Yes, a First World family’s initial entry into Los Angeles’s 21st-century urban public schools can be daunting. Yes, one’s uniquely American expectations of giving one’s children a better life than one had growing up can be challenged. On simple demographics alone, the landscape startles.

Among educated, up­­ward­ly aspiring English-speaking families, my neighborhood of Van Nuys—with its 99-cent stores, pupuserias, and throngs of Hispanics waiting for Godot at MTA bus stops—is considered a no-man’s-land. A study by Van Nuys High School suggests that about 80 percent of our residents are Hispanic, a substantial portion of whom are recent arrivals (although many live in apartment buildings with glamorously scrawled—if faded—British royalty–inspired monikers like “Castle Arms” or “The Windsor!”). Our eldest daughter is the only blonde in her class of 20, her grade being about one-third English-learners.

But whither the “white” people? If you’d asked me five years ago what ethnic mix in a school would feel “comfortable” for our family (my husband being white, me being a Southern California native of German-Chinese extraction), I would have guessed, if not two-thirds white, or if not half, certainly at least a third—a third whitish English-speaking children, like mine. A third with freckles, striped shirts, and lunch boxes of tuna-fish sandwiches, the totems I myself grew up with in this region in the ’60s. But, as I’ve since learned, in 21st-century Los Angeles, expecting such a relatively high percentage of pale children is statistically unrealistic. Today, the Los Angeles Unified School District is overwhelmingly Hispanic (73 percent), the remaining quarter a roiling mishmash of black, yellow, perhaps a dab of red, and white. In fact, it is less than 9 percent white, and since the technical LAUSD definition is “non-Hispanic white,” that includes children of Middle Eastern and Armenian descent. In L.A. Unified, white may actually refer to a brown-skinned Syrian Muslim English-learner.

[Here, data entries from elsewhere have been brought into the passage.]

| compound | system | method | remark | result |
|---|---|---|---|---|
| a 6-layer stack of WS2 in AbA BcB AbA BcB AbA BcB stacking | sites lettered from the bottom, anions in capitals | rev-vdW-DF2 | not checked against measurements | lattice constant (fixed at the lone layer's) 3.170 Å; interlayer binding energy (per interface) 22.57 meV/Å²; electrostatic potential step (vacuum above minus below) -61.0 mV; out-of-plane 2D polarization (positive upward) -0.540 pC/m |
| 5-layer stack of BN in Ab Ca Bc Cb Ba stacking | site order: bottom to top, uppercase = anion | rev-vdW-DF2 | not checked against measurements | lattice constant (fixed at the lone layer's) 2.509 Å; interlayer binding energy (per interface) 21.29 meV/Å²; electrostatic potential step (vacuum above minus below) -141.6 mV; out-of-plane 2D polarization (positive upward) -1.254 pC/m |
| a 4-layer stack of H-MoTe2 in AbA BcB CaC AcA stacking | sites lettered from the bottom, anions in capitals | LDA | not checked against measurements | lattice constant (fixed at the lone layer's) 3.465 Å; electrostatic potential step (vacuum above minus below) -139.9 mV; out-of-plane 2D polarization (positive upward) -1.239 pC/m |
| 5-layer stack of WSe2 in AbA CaC BcB CaC AcA stacking | site order: bottom to top, uppercase = anion | rev-vdW-DF2 | not checked against measurements | lattice constant (fixed at the lone layer's) 3.299 Å; interlayer binding energy (per interface) 22.63 meV/Å²; electrostatic potential step (vacuum above minus below) 53.3 mV; out-of-plane 2D polarization (positive upward) 0.472 pC/m |
| stack of α-In2Se3-type In2S3 (fourfold side up), α-In2Se3-type In2S3 (fourfold side down) and α-In2Se3-type In2S3 (fourfold side down) (bottom to top) in AcBbA BcCaB CaAbC stacking | site order: bottom to top, uppercase = anion | optB86b-vdW | not checked against measurements | lattice constant (fixed at the lone layer's) 3.882 Å |
| 5-layer stack of InSe in AbbA BccB AbbA BccB AbbA stacking | site order: bottom to top, uppercase = anion | optB86b-vdW | not checked against measurements | lattice constant (fixed at the lone layer's) 4.022 Å; interlayer binding energy (per interface) 18.84 meV/Å²; electrostatic potential step (vacuum above minus below) 0.0 mV; out-of-plane 2D polarization (positive upward) 0.000 pC/m |
| 4-layer MoS2 with AbA CaC AbA BcB stacking | site order: bottom to top, uppercase = anion | optB86b-vdW | not checked against measurements | lattice constant (fixed at the lone layer's) 3.161 Å; interlayer binding energy (per interface) 25.21 meV/Å²; electrostatic potential step (vacuum above minus below) -59.6 mV; out-of-plane 2D polarization (positive upward) -0.528 pC/m |
| a 4-layer stack of MoSe2 in AbA BcB AbA BcB stacking | sites lettered from the bottom, anions in capitals | r2SCAN+rVV10 | - | lattice constant (fixed at the lone layer's) 3.302 Å; electrostatic potential step (vacuum above minus below) -48.3 mV; out-of-plane 2D polarization (positive upward) -0.428 pC/m |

## Ge₂Bi₂S₂Te₃ (R3m)
rVV10 results
remark: without LO-TO splitting
highest zone-center phonon: 221 cm⁻¹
DFT results

Formula  Case  Functional  Remark  Segregation energy from a substitutional site in bulk Ru (negative if bound) [eV]
S at the (10-12)[1-210] symmetric tilt grain boundary of hcp Ru  segregation site: most open Ru, boundary area per solute atom = 0.69 nm²  r2SCAN  this method missed its lab check  -0.45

Calculated properties

Task: estimate the GGA-PBEsol result for Zr-alloyed SrTiO3 perovskite with 1 Zr on the Ti sublattice per 4 formula units ((110)-oriented film fully strained on SrRuO3, P1 symmetry, pseudocubic axes a ≤ b) (remark: not checked against measurements; for one orientation of the dopants).
Answer: lattice constant a 3.939 Å, lattice constant b 3.941 Å, lattice constant c 3.900 Å, volume per formula unit 60.53 Å³, mean bond angle at the anions that join octahedra 164.4 degrees and largest deviation of a cell angle from 90° 1.2 degrees

Q: What does DFT-LDA give for a rutile cell of 8 TiO2 formula units in which 2 In and 1 Mo occupy Ti sites (lowest-energy configuration found, zero stress, space group Imm2, ideal rutile axes a ≤ b) (remark: not checked against measurements)?
A: The lattice constant a is 4.670 Å, the lattice constant b is 4.670 Å, the lattice constant c is 3.022 Å, the volume per formula unit is 32.92 Å³ and the largest deviation of a cell angle from 90° is 2.3 degrees.

Task: estimate the GGA-PBEsol result for body-centered cubic sodium.
Answer: lattice constant a 4.171 Å
When Na (Im-3m) is measured, a = 4.291 Å (bcc).

Task: estimate the r²SCAN result for YPdAl (Pnma) (axes b < a < c).
Answer: lattice constant a 6.934 Å, lattice constant b 4.444 Å and lattice constant c 7.716 Å

Q: What does r2SCAN+rVV10 give for rutile-structured TiO2 ((111)-oriented film under -0.5% epitaxial strain, C2/m symmetry, axes of the ideal rutile cell, a ≤ b) (remark: not checked against measurements)?
A: The lattice constant a is 4.567 Å, the lattice constant b is 4.567 Å, the lattice constant c is 2.952 Å, the volume per formula unit is 30.79 Å³ and the largest deviation of a cell angle from 90° is 0.3 degrees.

Q: What does DFT-LDA give for nitrogen-deficient layered hexagonal Al0.67Sc0.33N (no buckling allowed) with Mg at a cation fraction of 6.25% compensated by vacancies at 2.08% of the nitrogen positions (stress-free, Al29Sc16Mg3N47 SQS supercell, one configuration) (remark: not checked against measurements)?
A: The lattice constant a is 3.432 Å and the lattice constant c is 4.230 Å.

Task: estimate the DFT-LDA result for wz-Al0.67Sc0.33N with a cation-site Ga concentration of 8.33% (stress-free, Al28Sc16Ga4N48 SQS supercell, one configuration).
Answer: lattice constant a 3.248 Å and lattice constant c 4.951 Å

Task: estimate the r²SCAN result for wz-Ga0.75Sc0.25N with a cation-site Gd concentration of 8.33% (stress-free, Ga32Sc12Gd4N48 SQS supercell, one configuration) (remark: not checked against measurements).
Answer: lattice constant a 3.335 Å and lattice constant c 5.231 Å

Calculated properties

Within DFT-LDA, Hf2Se3S [P-3m1] (remark: doubtful: the gap is so narrow that the bands may be inverted) is found to have a mean electron mass of 0.38 m_e.
Mg3ZnCd6In6 [P1] was studied in DFT (PBEsol), where its density of states within about 0.4 eV of the Fermi level equals 0.368 states/eV per atom.
Within DFT (PBE), a vanadium substitutional on W in WO₃ [Cmcm] (substitution level 1/8) (remark: doubtful: the cells may differ in a second way, such as a distortion that only some of them made, so their differences needn't come from the stated change) is found to have a substitution energy of 1.82 eV.
Mg2SnGeO6 [R3] was studied in DFT (PBEsol), where its volume equals 10.4 Å³/atom.
A neutral Bi vacancy (site 2 of 3) in PtBi2 [P31m] (27-atom cell, Pt-rich) was studied in DFT (PBE), where its defect formation energy equals 1.14 eV.
O substituting for N (site 3 of 6) in Hf2TiNb3N6 [P3m1] (16.7% O) was studied in DFT (r2SCAN), where its density of states within about 0.4 eV of the Fermi level equals 0.336 states/eV per atom.
A neutral C interstitial in RuO2 [P42/mnm] (24-atom cell, Ru-rich) was studied in PET-MAD-S 1.6 (machine-learned potential), where its defect formation energy equals 2.85 eV.
Within vdW-DF-cx, a two-dimensional crystal of GeAsSe is found to have an electron affinity of 3.84 eV.
ordered K₀.₅Li₀.₅Ag₃Se₂ [Cm] was studied in DFT (PBEsol), where its volume equals 22.4 Å³/atom.
YLuAl₂O₆ [R32] was studied in HSE06@PBE, where its calculated band gap equals 7.14 eV.
Within DFT (PBEsol), Li₃GaAl₂O₆ [C2/m] is found to have a calculated smallest direct gap of 5.355 eV.
Nb2W3Mo2 [C2/m] was studied in DFT-LDA, where its volume equals 15.6 Å³/atom.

Crystal & System & Theory & Remark & Isotropic ¹¹⁵In hyperfine coupling [MHz] & Principal ¹¹⁵In hyperfine value (smallest in size) [MHz] & Principal ¹¹⁵In hyperfine value (middle in size) [MHz] & Principal ¹¹⁵In hyperfine value (largest in size) [MHz] \\
\hline
amorphous InGaZnO4 (cooled at 3 K/ps) & In atom (neighbours O at 2.05, 2.15, 2.21, 2.23 and 2.56 Å; nearest metal Zn at 3.14 Å; 1.99 Å from the defect) with the most spin in its sphere at an O vacancy (charge +1; the missing O was bonded to 2 In and 1 Zn; nearest metals Zn at 1.9 Å, In at 2.0 Å, In at 2.0 Å, Ga at 3.3 Å and Zn at 3.6 Å) & LAK on r²SCAN geometries & not checked against measurements; a learned potential made the glass; the isotropic part lacks core polarization; this form is never the stable one in HSE06 & 1342 & 1296 & 1301 & 1428 \\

First-principles data

| Crystal | Symmetry | Theory | Elastic shear modulus [GPa] | Modulus of elasticity [GPa] |
|---|---|---|---|---|
| Ti4MnGaAl2 | P4/mmm, No. 123 | DFT (r2SCAN) | 57 | 145 |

{"compound": "low-temperature 2H-BaMnO3", "system": "double counting: following, kelvin: 600", "method": "PBEsol+DMFT at 600 K, paramagnetic", "paramagnet's gap by DMFT [eV]": 1.6, "paramagnet's largest lasting local moment along one axis by DMFT [μB]": 2.9, "largest instantaneous local moment along one axis by DMFT [μB]": 3.11}
{"compound": "CsBr3", "space_group": "Pnma", "method": "r²SCAN+rVV10", "formation energy [eV/atom]": -1.1, "experimental value": "formation enthalpy -432.6 kJ/mol, or -1.121 eV/atom (298.15 K, National Bureau of Standards evaluation of measurements)"}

Calculated properties

1. (1 0 0) Ra₃SnO surface [Pm3̄m]: r2SCAN+rVV10 E_surf 0.65 J/m2
2. (101̄4) Ti₇MnFe₁₆Si₈ surface [R3m]: r²SCAN E_surf 2.56 J/m2
3. (1 0 5) FeCo₅Ga₄ surface [P4/mmm]: r²SCAN E_surf 1.86 J/m2
4. CsTlBa2V2O8 [P3], (01-12) surface: r²SCAN (remark: perhaps lowered by a distortion) E_surf 0.40 J/m2
5. (2 2 1) LaMnB₄ surface [Cmmm]: r²SCAN E_surf 1.77 J/m2
6. AuSi2P3 [Imm2], (101) surface: r²SCAN E_surf 0.83 J/m2
7. (0 5 1) Si₂₀BC₁₈N surface [Pmm2]: r²SCAN (remark: may be polar) E_surf 3.61 J/m2
8. (1 3 0) CuNi₆O₁₂ surface [Imm2]: r²SCAN E_surf 0.84 J/m2
9. (2 2 1) PaRu₃B surface [Pm3̄m]: r²SCAN E_surf 2.69 J/m2
10. (0 1 0) CsAlSn₄Ge surface [Fdd2]: r²SCAN E_surf 0.43 J/m2
11. (202̄1) Zr₂CN surface [P6₃/mmc]: r²SCAN E_surf 2.12 J/m2
12. (1 0 2) Be₂Si₅N₈ surface [P4̄2m]: r²SCAN (remark: may be polar) E_surf 3.00 J/m2
13. Fe2CoGa [F-43m], (210) surface: r²SCAN E_surf 2.10 J/m2
14. (1 0 2̄) CaPr₂YZn₂ surface [P2₁/m]: r²SCAN E_surf 0.98 J/m2
15. RbTlNb2Mo2O12 [R3m], (11-20) surface: r²SCAN E_surf 0.17 J/m2
16. CaSn4Te5 [P4/mmm], (100) surface: r2SCAN+rVV10 (remark: perhaps lowered by a distortion) E_surf 0.35 J/m2
17. (0001) LiLuMg₁₂Se₁₃S surface [P3m1]: r2SCAN+rVV10 (remark: may be polar) E_surf 0.40 J/m2
18. (011̄2) P₂Te₂S surface [R3̄m]: r2SCAN+rVV10 (remark: perhaps lowered by a distortion) E_surf 0.24 J/m2
19. (1 0 1) AgInGeTe₄ surface [I4̄]: r²SCAN (remark: may be polar) E_surf 0.35 J/m2
20. (101̄4) YMgSi surface [P6₃/mmc]: r²SCAN E_surf 1.15 J/m2
21. (1 0 0) Fe₇Ga₅Al₁₉ surface [Pm], spin polarisation off: r²SCAN (remark: may be polar) E_surf 1.56 J/m2
22. Al2WO6 [P6/mcc], (11-20) surface: r²SCAN E_surf 0.63 J/m2
23. FeCrO3 [Pna21], (012) surface: r2SCAN+U (remark: may be polar) E_surf 1.52 J/m2
24. (101̄0) wurtzite gallium antimonide surface: r2SCAN+rVV10 E_surf 0.59 J/m2
25. SrAuHg4 [P-6], (21-31) surface: r²SCAN E_surf 0.40 J/m2
26. MgAs2Cl2 [P-3m1], (10-13) surface: r2SCAN+rVV10 E_surf 0.57 J/m2
27. (0 1 0) (BF₃)(SOClF)(CF₄)₂ surface [P1]: r2SCAN+D4 E_surf 0.06 J/m2
28. BiZnAlSe4 [P4/nnc], (110) surface: r2SCAN+rVV10 E_surf 0.33 J/m2
29. Li5SbO5 [C2/m], (110) surface: r²SCAN E_surf 0.95 J/m2
30. (1 0 0) Sr₇LaO₈ surface [Fm3̄m]: r2SCAN+rVV10 E_surf 0.62 J/m2
31. GaAlN2 [P3m1], (11-20) surface: r²SCAN E_surf 2.21 J/m2
32. (2 0 1̄) NaZnSnSb surface [P2₁]: r²SCAN E_surf 0.44 J/m2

YMgIn in P-62m / r²SCAN / lattice constant a: 7.527 Å / lattice constant c: 4.662 Å
fluorinated β-Ga2O3(010), with 2.9 terminal F and 8.7 bridging F per nm², surface F atom (bonded to 2 Ga; 0.2 Å below the surface's top heavy atom; one of 4 alike) / r2SCAN on r2SCAN+rVV10 geometries (remark: the surface is metastable, as it has a lower form) / Bader charge of F (ground state): -0.72 e / Bader charge of F (with the core hole, counting its charge): 0.00 e
tetragonal (P42/nmc) ZrO2 with Ge on 6.25% of the cation sites, the dopants occupying adjacent cation planes in turn, normal to the b axis of the polar phase, Zr30Ge2O64 periodic cell, no epitaxial constraint, relaxed lattice / r²SCAN (remark: not checked against measurements) / mean optical permittivity: 5.03
unsupported (-201) nanosheet of 6 cation layers taken from the θ polymorph of Al2O3 (C2/m), indexed with a = 11.8 Å, b = 2.9 Å, c = 5.6 Å, no adsorbates / r2SCAN+rVV10 (remark: not checked against measurements) / surface stress along the cell's 2.90 Å edge (positive if tensile): -4.00 N/m / surface stress perpendicular to the cell's 2.90 Å edge (positive if tensile): -1.57 N/m / magnitude of the shear surface stress along the cell's 2.90 Å edge: 0.00 N/m
gaseous GeH2(OMe)2⁻, doublet, anion of: dimethoxygermane / ωB97X-D3(BJ) (remark: the ion is at best metastable) / zero-point energy: 2.617 eV
the gas-phase reaction MnCp2 + NH3 → MnCp(NH2) + CpH / ωB97M(2)//PBE0-D3(BJ) (remark: not checked against measurements; a ground state's spin is unsure) / reaction enthalpy at 298 K: 79.8 kJ/mol
non-crystalline In–Ga–Zn oxide with [In]:[Ga]:[Zn] = 5:1:3, In atom (bonded to 6 O at 2.09 to 2.47 Å), sample 2, generated by quenching, no defect introduced / r²SCAN (remark: such values missed their lab check, which had only other elements; a learned potential made the glass) / quadrupole coupling C_Q of ¹¹⁵In: -178 MHz / field-gradient asymmetry η: 0.68
an interstitial O2 molecule in amorphous In-Ga-Zn oxide (In:Ga:Zn = 1:3:2), at a site beside a void where it rests at charge 0 as a triplet O2 molecule, with O bonded to no metal, and O bonded to no metal / DD-PBE0 (remark: a learned potential made the glass; not checked against measurements, and a related check on crystals missed; one site in one model) / transition level below conduction band (0/-2): 0.83 eV / transition level below conduction band (0/-1): 0.74 eV / transition level below conduction band (-1/-2): 0.91 eV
Simulation summary

formula, space group, method, result, experiment
ordered K₀.₇₅Na₀.₂₅H, R3̄m, hybrid DFT (HSE06), calculated smallest direct gap 4.54 eV, -
BaGaSiH, P3m1, hybrid DFT (HSE06), calculated smallest direct gap 1.52 eV; theoretical density 4.74 g/cm3; E_hull (compound itself excluded from the hull) -17 meV atom⁻¹, -
LiGaSe2, I-42d, hybrid DFT (HSE06), calculated smallest direct gap 3.18 eV, "band gap = 3.3 eV (powder, diffuse reflectance)"
Rb₂Ge₂Se₅, Cmcm, hybrid DFT (HSE06), calculated smallest direct gap 2.96 eV, -
Rb2Se2, P-62m, hybrid DFT (HSE06), calculated smallest direct gap 2.19 eV, -
LiHf₂N₃, C2/m, hybrid DFT (HSE06), calculated smallest direct gap 1.90 eV, -
CsAsF₆ (cesium hexafluoroarsenate), R3̄, hybrid DFT (HSE06), calculated smallest direct gap 8.39 eV, -
YP12I3, P-1, hybrid DFT (HSE06), calculated smallest direct gap 0.86 eV; calculated band gap in the presence of spin-orbit coupling 0.86 eV, -
Tl₂(C₃H₆)(B₁₂H₁₂), R3, hybrid DFT (HSE06), calculated smallest direct gap 5.80 eV, -
Sr₂CaWO₆, P2₁/c, DFT (r2SCAN), calculated smallest direct gap 3.63 eV, "band gap = 3.51 eV (double perovskite, powder, optical gap quoted from earlier work)"
Cs₂CuVS₄, Fddd, hybrid DFT (HSE06), calculated smallest direct gap 2.63 eV, -
Na2SO4, C2, hybrid DFT (HSE06), calculated smallest direct gap 7.09 eV, -
K₄HgSb₂, R3̄m, hybrid DFT (HSE06), calculated smallest direct gap 1.47 eV; theoretical density 3.15 g/cm3; E_hull (compound itself excluded from the hull) -63 meV atom⁻¹, -
KSnF₃ (potassium trifluorostannate(II)), R3c, hybrid DFT (HSE06), calculated smallest direct gap 5.18 eV, -
Al₂SnO(BO₃)₂, R3̄, hybrid DFT (HSE06), calculated smallest direct gap 5.08 eV, -
Tl₂ZnCl₄ (thallium tetrachlorozincate), P2₁/c, hybrid DFT (HSE06), calculated smallest direct gap 5.01 eV, -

DFT results

DFT-r2SCAN gives one N atom replacing one O atom in a-InGaZnO₄ at a reduced density of 4.75 g/cm³ (charge +1, as N bonded to an O, with O bonded to Zn at 1.97 Å, Zn at 2.10 Å, and N bonded to Zn at 2.02 Å, In at 2.14 Å, In at 2.19 Å) (remark: a learned potential made the glass) a O-N bond length of 1.522 Å, a highest harmonic wavenumber of the defect's atoms, with the host held of 766 cm-1, a Bader charge of that O of -0.90 e and a Bader charge of that N of -0.84 e.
Calculated properties

We ran rev-vdW-DF2 on the elementary step CH₂CHCHCO* + O* → CHCHCHCO* + OH* on Ru(0001) (remark: this method missed its lab check) and found that its activation barrier from reactants adsorbed at infinite separation is 1.63 eV.
When the reaction MoO2(acac)2* + O* → MoO2(CH3C(O)CC(CH3)O)(acac)* + OH* on Mo(110) (acac: acetylacetonate) is calculated with optB88-vdW//rev-vdW-DF2 (remark: the same calculation in rev-vdW-DF2 missed its lab check), the activation barrier from reactants adsorbed at infinite separation is 1.19 eV.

First-principles data

KCsLi2S2 (P4mm) was studied in r2SCAN, where its calculated direct band gap equals 3.207 eV.

Within HSEsol, ScAsO4 (Cmmm) is found to have a calculated direct band gap of 2.544 eV.

Within HSE06, stannite-type Cu2HgSiTe4 ((110) biaxial strain, ε = +3%) is found to have a calculated direct band gap of 0.616 eV, an E_strain of 14.68 meV atom⁻¹ and a mean in-plane normal stress in the tension-positive convention of 2.669 GPa.

RbIrS2 (R-3m) was studied in HSE06, where its calculated direct band gap equals 2.490 eV and its hole conductivity effective mass (directional harmonic mean) equals 0.830 mₑ.

Within DD-RSH-CAM, scheelite-type O4VY ((100) biaxial strain, ε = -2%) is found to have a calculated direct band gap of 5.727 eV. Experiment gives unstrained O4VY (I41/amd) a band gap of 3.8 eV.

Within HSE06, MgInGaO4 (R3m) (-2% biaxial strain in the (0001) plane) is found to have a calculated direct band gap of 3.996 eV.

Within OFR2, S2SeZn3 (Cmc21) is found to have a calculated direct band gap of 2.090 eV.

BHg2LiSe4 (I-4) ((001) biaxial strain, ε = +3%) was studied in PBE0, where its calculated direct band gap equals 1.986 eV, its E_strain equals 8.698 meV atom⁻¹ and its mean in-plane normal stress in the tension-positive convention equals 1.951 GPa.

At the HSE level, Au₂WTa₅ [No. 115] (remark: doubtful: it includes the strain energy of another functional's geometry) shows an E_mix (ref. W₃Au and Ta₃Au, both Pm3̄n) of 4.119 meV/atom.
According to HSE, Au₂W₅Ta [No. 115] (remark: doubtful: it includes the strain energy of another functional's geometry) has an E_mix (ref. W₃Au and Ta₃Au, both Pm3̄n) of 4.243 meV/atom.
At the HSE level, AuWTa₂ [No. 40] (remark: doubtful: it includes the strain energy of another functional's geometry) shows an E_mix (ref. W₃Au and Ta₃Au, both Pm3̄n) of -0.314 meV/atom.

Calculated properties

r²SCAN gives a Zn atom (neighbours O at 1.91, 1.94 and 2.04 Å; nearest metal In at 2.79 Å; 1.73 Å from the defect) at an O vacancy (charge +1; the missing O was bonded to 2 In and 2 Zn; nearest metals Zn at 1.7 Å, In at 2.1 Å, Zn at 2.3 Å, In at 2.4 Å and In at 3.8 Å) in amorphous indium gallium zinc oxide with an atomic ratio of In:Ga:Zn = 3:1:1 (remark: a learned potential made the glass; it may ionize in a larger cell; this form is never the stable one in HSE06) an integrated s spin density within the atom's PAW sphere of 0.037 electrons, a p-projected spin density integrated over the atomic PAW sphere of 0.045 electrons and a d-orbital spin population in the atom's PAW sphere of 0.013 electrons.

Computed values

Task: estimate the r2SCAN result for thallium(III) oxide (space group #148).
Answer: computed E_gap 0.00 eV
As measured, Tl2O3 (Ia-3) has a band gap of 1.4 eV.

Task: estimate the r2SCAN+rVV10 result for vanadium antimonide (space group #63).
Answer: computed E_gap 0.00 eV

Task: estimate the r2SCAN+U result for FeHfNiO5 (space group #7).
Answer: computed E_gap 0.26 eV

Task: estimate the HSE06 result for CuZn2AlTe4 (space group I-42m).
Answer: computed E_gap 2.26 eV

Q: What does r2SCAN give for CFe6 (space group #164)?
A: The computed E_gap is 0.00 eV.

Task: estimate the r2SCAN result for C2Pb7 (space group #51).
Answer: computed E_gap 0.00 eV

Q: What does r2SCAN give for La2AlWN5 (space group P21/c)?
A: The computed E_gap is 2.83 eV.

Q: What does r2SCAN give for Be3SiS5 (space group P63mc)?
A: The computed E_gap is 2.44 eV.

Within DFT (LDA), WC-type ZrS ((10-10) biaxial strain, ε = +1%) is found to have an electronic DOS in a window of about ±0.2 eV centered on the Fermi energy of 0.121 states/eV per atom, an E(ε) − E(0) of 2.864 meV per atom and a mean in-plane normal stress in the tension-positive convention of 2.840 GPa.
Within DFT-PBEsol, CdIn2PbO6 [R3] (remark: doubtful: the gap is so narrow that the bands may be inverted) is found to have a CBM effective mass of 0.11 m0.
YGe3 [Cmcm] (+2% uniaxial deformation along [010]) was studied in DFT (LDA), where its electronic DOS in a window of about ±0.2 eV centered on the Fermi energy equals 0.308 states/eV per atom.
Ca5NbO6 [C2/m] was studied in vdW-DF-cx (remark: doubtful: a missing or small moment may come from starting with too little spin, or none), where its calculated energy band gap equals 0.00 eV.
NaLi3Sr2Se4 [Cm] was studied in DFT-PBEsol (remark: without LO-TO splitting), where its highest phonon wavenumber at q = 0 (without LO–TO splitting) equals 352 cm⁻¹.
Within PET-OMAD-S (machine-learned potential), YAgAu2 [P4/mmm] is found to have a GH of 21.72 GPa, a VRH Young's modulus of 60.74 GPa, an elastic tensor component C11 of 125.6 GPa, an elastic tensor component C12 of 77.62 GPa, an elastic tensor component C13 of 92.21 GPa and an elastic tensor component C33 of 122.5 GPa.
Within DFT (LDA), Ca3PbF8 [Pm-3m] ((001) biaxial strain, ε = -0.8%) is found to have a calculated smallest valence-to-conduction band gap at the same k-point of 5.362 eV.
Within HSE06+D3, 2H-WSe2 [P63/mmc] (applied [1-100]–[11-20] shear of +4.5%) is found to have a calculated energy band gap of 1.51 eV. In the lab, unstrained WSe2 (P63/mmc) shows a band gap of 1.16 eV (single crystal, indirect, photocurrent spectroscopy).
Within r2SCANh, CdZn3O4 [P-4m2] (+1% [001] uniaxial strain, lateral dimensions fixed) is found to have a calculated energy band gap of 1.48 eV. In the lab, CdZn3O4 (alloy, P63mc) shows a band gap of 2.46 eV (film, near-band-edge luminescence).
Within WC, Be2Zn2STe3 [Pm] is found to have a CBM effective mass of 0.18 m0.
Cs4Au2HCl [P2/m] was studied in HISS, where its volume equals 44.1 A^3/atom.
Within DFT-r2SCAN, Sr2Mg5Ga3 [Amm2] is found to have an electronic DOS in a window of about ±0.4 eV centered on the Fermi energy of 0.481 states/eV per atom and a highest Gamma-point phonon wavenumber of the calculated cell of 270.0 cm⁻¹.
SrZnO2 [Cmcm] was studied in MACE-MPA-0 (machine-learned potential), where its volume equals 14.3 A^3/atom. In experiments on SrZnO2 (Pnma), the volume is 13.90 Å³/atom (diffraction).
Within DFT-PBEsol, LaRu2Zn2C [P4/mmm] is found to have an elastic tensor component C33 of 240.4 GPa, an elastic tensor component C44 of 75.76 GPa, a ν_VRH of 0.259, a polycrystalline P-wave velocity of 5.777 km s⁻¹, a polycrystalline transverse sound velocity of 3.296 km s⁻¹ and a Debye characteristic temperature from elastic data of 438.0 K.
Within HISS, Si6GeCSn4 [C2] ((001) biaxial strain, ε = -1.2%) (remark: doubtful) is found to have a calculated smallest valence-to-conduction band gap at the same k-point of 0.357 eV.
Within DFT (LDA), cubic Na3Sb [Fm-3m] is found to have a volume of 24.3 A^3/atom. Experiment gives Na3Sb (P63/mmc) a volume of 29.48 Å³/atom (diffraction).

The extent to which feeling overwhelmed by brownness and foreignness frightens the few remaining freckled and tuna-fish-laden Caucasian children in the city away from the public schools is not acknowledged and certainly not discussed. Parents cite loftier goals than white flight (“Dylan’s learning style requires a progressive educational philosophy based on Dewey/Piaget/ Independent thinking!”). Of course, rare is the pricey Westside private (now called “independent”) school that doesn’t list, as one of its top values, “honoring diversity” … even if the diversity that is honored looks like 14 white children and the son of Denzel Washington. Of course, life within Johannesburg’s ivy enclaves gnaws—well-meaning Westside friends confess their dismay at how little meaningful contact their spawn have with brown children. Theirs are world- traveling teens who have ridden the Paris Métro and the London Underground, but have never climbed onto a Los Angeles bus. The anxious solution typically involves private-school diversity committees that produce “diversity retreats” (retreats from diversity?), as in one case I heard about where a school’s seniors went on a weekend trip to Santa Barbara to watch and discuss the movie Crash.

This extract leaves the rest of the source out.